Changes to Import and Consumption Tax on the Agenda
News, page 3
~ A national working meeting devoted to the issue of China's import policy that was originally scheduled to take place in March has been postponed.
~ The postponement has led to concern that adjustments to national import and consumption tax might be on the table.
~ Commerce Minister Chen Deming has previously indicated that his ministry is considering the issue of import taxes in order to boost imports. “
~ Chen was quoted as saying the he was personally inclined to make some changes.
~ An unnamed official from China's Ministry of Commerce told the EO that "In discussions about the new policies, the most difficult issues are import duty rates, consumption tax rates and the difficulting that import companies have in raising finance." The same official went on to say, "it's hard to find a balance among the many ministries involved."
~ Although the policy changes are still under discussion, judging from the current state, it seems like import taxes and consumption tax will be dramatically altered.
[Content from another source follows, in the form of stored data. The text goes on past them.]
{"compound": "V3B4", "space_group": "Immm", "method": "revPBE", "DOS near E_F (about ±0.2 eV) [states/eV per atom]": 0.415}
{"compound": "Si3C", "space_group": "R3m", "system": "-3% uniaxial strain along [0001]", "method": "GFN1-xTB (tight binding)", "remark": "doubtful: it relaxed to a cell whose proportions differ from the given one's by over 8%", "lowest q = 0 optical phonon frequency ν_opt (minus sign if imaginary) [cm^-1]": 121.4}
{"compound": "Hf2PbBaO6", "space_group": "P4/mmm", "system": "under biaxial strain of -0.8% in the (001) plane", "method": "r²SCAN+SOC", "theoretical direct gap E_g,dir [eV]": 3.111}
{"compound": "zinc blende SiSn", "method": "PBEsol", "volume [Å3/atom]": 27.0}
{"compound": "Ru9WTa2", "space_group": "P4/mmm", "system": "under biaxial strain of +1% in the (001) plane", "method": "PBEsol", "DOS near E_F (about ±0.4 eV) [states/eV per atom]": 1.026, "E_strain [meV atom⁻¹]": 4.059, "⟨σ_∥⟩ (tension positive) [GPa]": 4.339}
{"compound": "CuInSe2", "space_group": "P-4m2", "system": "-1% biaxial strain in the (001) plane", "method": "PET-OMat-S (machine-learned potential)", "E_strain [meV atom⁻¹]": 0.972, "⟨σ_∥⟩ (tension positive) [GPa]": -0.613}
{"compound": "In4Ag3", "space_group": "I4/mmm", "system": "-0.75% uniaxial deformation along [001]", "method": "r²SCAN", "average transverse strain [%]": 0.320}
{"compound": "Pb2Ge3Si7", "space_group": "Cm", "method": "PBEsol", "DOS near E_F (about ±0.4 eV) [states/eV per atom]": 0.239}
{"compound": "MoW2Nb", "space_group": "P4mm", "method": "PBEsol", "volume [Å3/atom]": 16.0}
{"compound": "SnSb2Te4", "system": "sheet, +6% uniaxial strain in its plane, at right angles to a shortest lattice vector", "method": "PBEsol", "remark": "doubtful: the gap is so narrow that the bands may be crossed or inverted", "theoretical direct gap E_g,dir [eV]": 0.533}
{"compound": "GaTiSb", "space_group": "Fdd2", "system": "under biaxial strain of +0.8% in the (010) plane", "method": "LDA", "theoretical band gap E_g [eV]": 0.00}
{"compound": "V3Ba4O10", "space_group": "Fmm2", "method": "PBE+U", "largest local spin magnetic moment μ_spin [μ_B]": 1.010}
{"compound": "ZrCl3", "space_group": "P63/mcm", "system": "-1.2% biaxial strain in the (10-10) plane", "method": "LDA", "remark": "doubtful: the average over energy may be far from the value at the Fermi level itself, and can even change the other way", "DOS near E_F (about ±0.2 eV) [states/eV per atom]": 0.358}
{"compound": "Al3Zr3C5", "space_group": "P63/mmc", "system": "+3% [0001] uniaxial strain, lateral dimensions fixed", "method": "PBEsol", "DOS near E_F (about ±0.4 eV) [states/eV per atom]": 0.096, "E_strain [meV atom⁻¹]": 11.75, "longitudinal stress in uniaxial tension (+) or compression (−) [GPa]": 10.10}
{"compound": "V2Ti2CN3", "space_group": "Pmm2", "method": "rSCAN", "DOS near E_F (about ±0.2 eV) [states/eV per atom]": 0.534}
{"compound": "IrTe2", "space_group": "Pa-3", "method": "PBE+D3(BJ)", "volume [Å3/atom]": 22.5, "measured": "IrTe2 (C2): volume 23.77 Å³/atom (100 K, diffraction)"}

[r²SCAN+rVV10] ScAs3Se6 (P-1): ΔHf = -0.51 eV/atom
[DFT (r2SCAN)] CrSi3 (C2/m): ΔHf = -0.08 eV/atom
[DFT (r2SCAN)] FeNbO4 (C2/m): ΔHf = -2.39 eV/atom
[DFT (r2SCAN)] CuHfF2 (P2/c): ΔHf = -2.50 eV/atom
[r²SCAN+U] Cr2TcO6 (P42/mnm): ΔHf = -2.05 eV/atom
[DFT (r2SCAN)] B6C (R-3m): ΔHf = 0.02 eV/atom
[DFT (r2SCAN)] Mg3Ru2In5 (P21): ΔHf = -0.10 eV/atom
[r²SCAN+U] Ti2O3 (Cmcm): ΔHf = -3.06 eV/atom; vs measured: Ti2O3 (β, R-3c): formation enthalpy = -1520.9 kJ/mol, or -3.1526 eV/atom (298 K)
Computed values

Compound  System  Theory  Remark  Result
initially bare RuAl(110), after adsorbing 8.0 N per nm²  reaction N(g) → N(surface), 1.00 nm² cell  r²SCAN+rVV10  this method missed its lab check; r2SCAN+rVV10's magnetism here may be an artefact; this coverage is unstable against its neighbours, or a lower structure was missed  mean differential reaction energy over the range from zero to this coverage -5.29 eV
Ru(0001) precovered with 1/4 ML O in hcp hollow sites (2×2) after adsorption of 23.8 F atoms per nm²  reaction HF(g) → F(surface) + 1/2 H2(g), 1.01 nm² slab cell  r²SCAN+rVV10  this method missed its lab check; a rebuilt layer, which a real surface needn't reach  mean differential reaction energy over the range from zero to this coverage 0.22 eV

~ When the work meeting is finally held, it's expected to address the problem of Chinese consumers paying much more than other consumers for some products.
Original article: [Chinese]

Experts Discuss Local Government Debt
News, page 6
~ During the meeting of the People's Congress and the Consultative Conference in March 2011, Premier Wen Jiabao made a point of emphasizing that the overall situation in regard to debt held by local governments needs to be audited and monitored, with the goal of establishing a standardized debt financing mechanism.
~ The EO sat down with a group of experts to discuss the issue of local government debt.
~ The experts were: Gao Peiyong (高培勇), director of the Institute of Finance and Trade Economics at the Chinese Academy of Social Sciences, Liu Shangxi (刘尚希), deputy director of theResearch Institute for fiscal Science (RIFS) at the Ministry of Finance and Guo Yuqing (郭玉清), from Nankai University's School of Economics.
Original article: [Chinese]

Quality Concerns Delay Emergency Shipments to Japan
Corporation, page 27
~ In the wake of Japan's nuclear crisis, emergency orders for vegetables have been flooding in.
~ Export prices of vegetables from Southern China have risen between 25 and 30% with expectations for further growth.
~ Shipping vegetables to Japan should be quick and efficient, but rigorous standards about exports and concerns about pesticide residue have delayed the process.
~ Japanese distributors are strict about food safety and will refuse to work with suppliers that have delivered substandard products in the past.
~ Therefore, Chinese companies carefully inspect vegetables, meat, fish and other food products headed for Japanese shores.
~ Emergency supplies have crowded Hong Kong's ports, but Japan's demand for food is likely to increase in the next 2-3 months.
~ Li Meng, a researcher at the Samsung Institute, believes that reconstruction efforts in Japan will bring new market opportunities for China, but that suppliers must adjust to meet Japan's strict standards for quality and safety.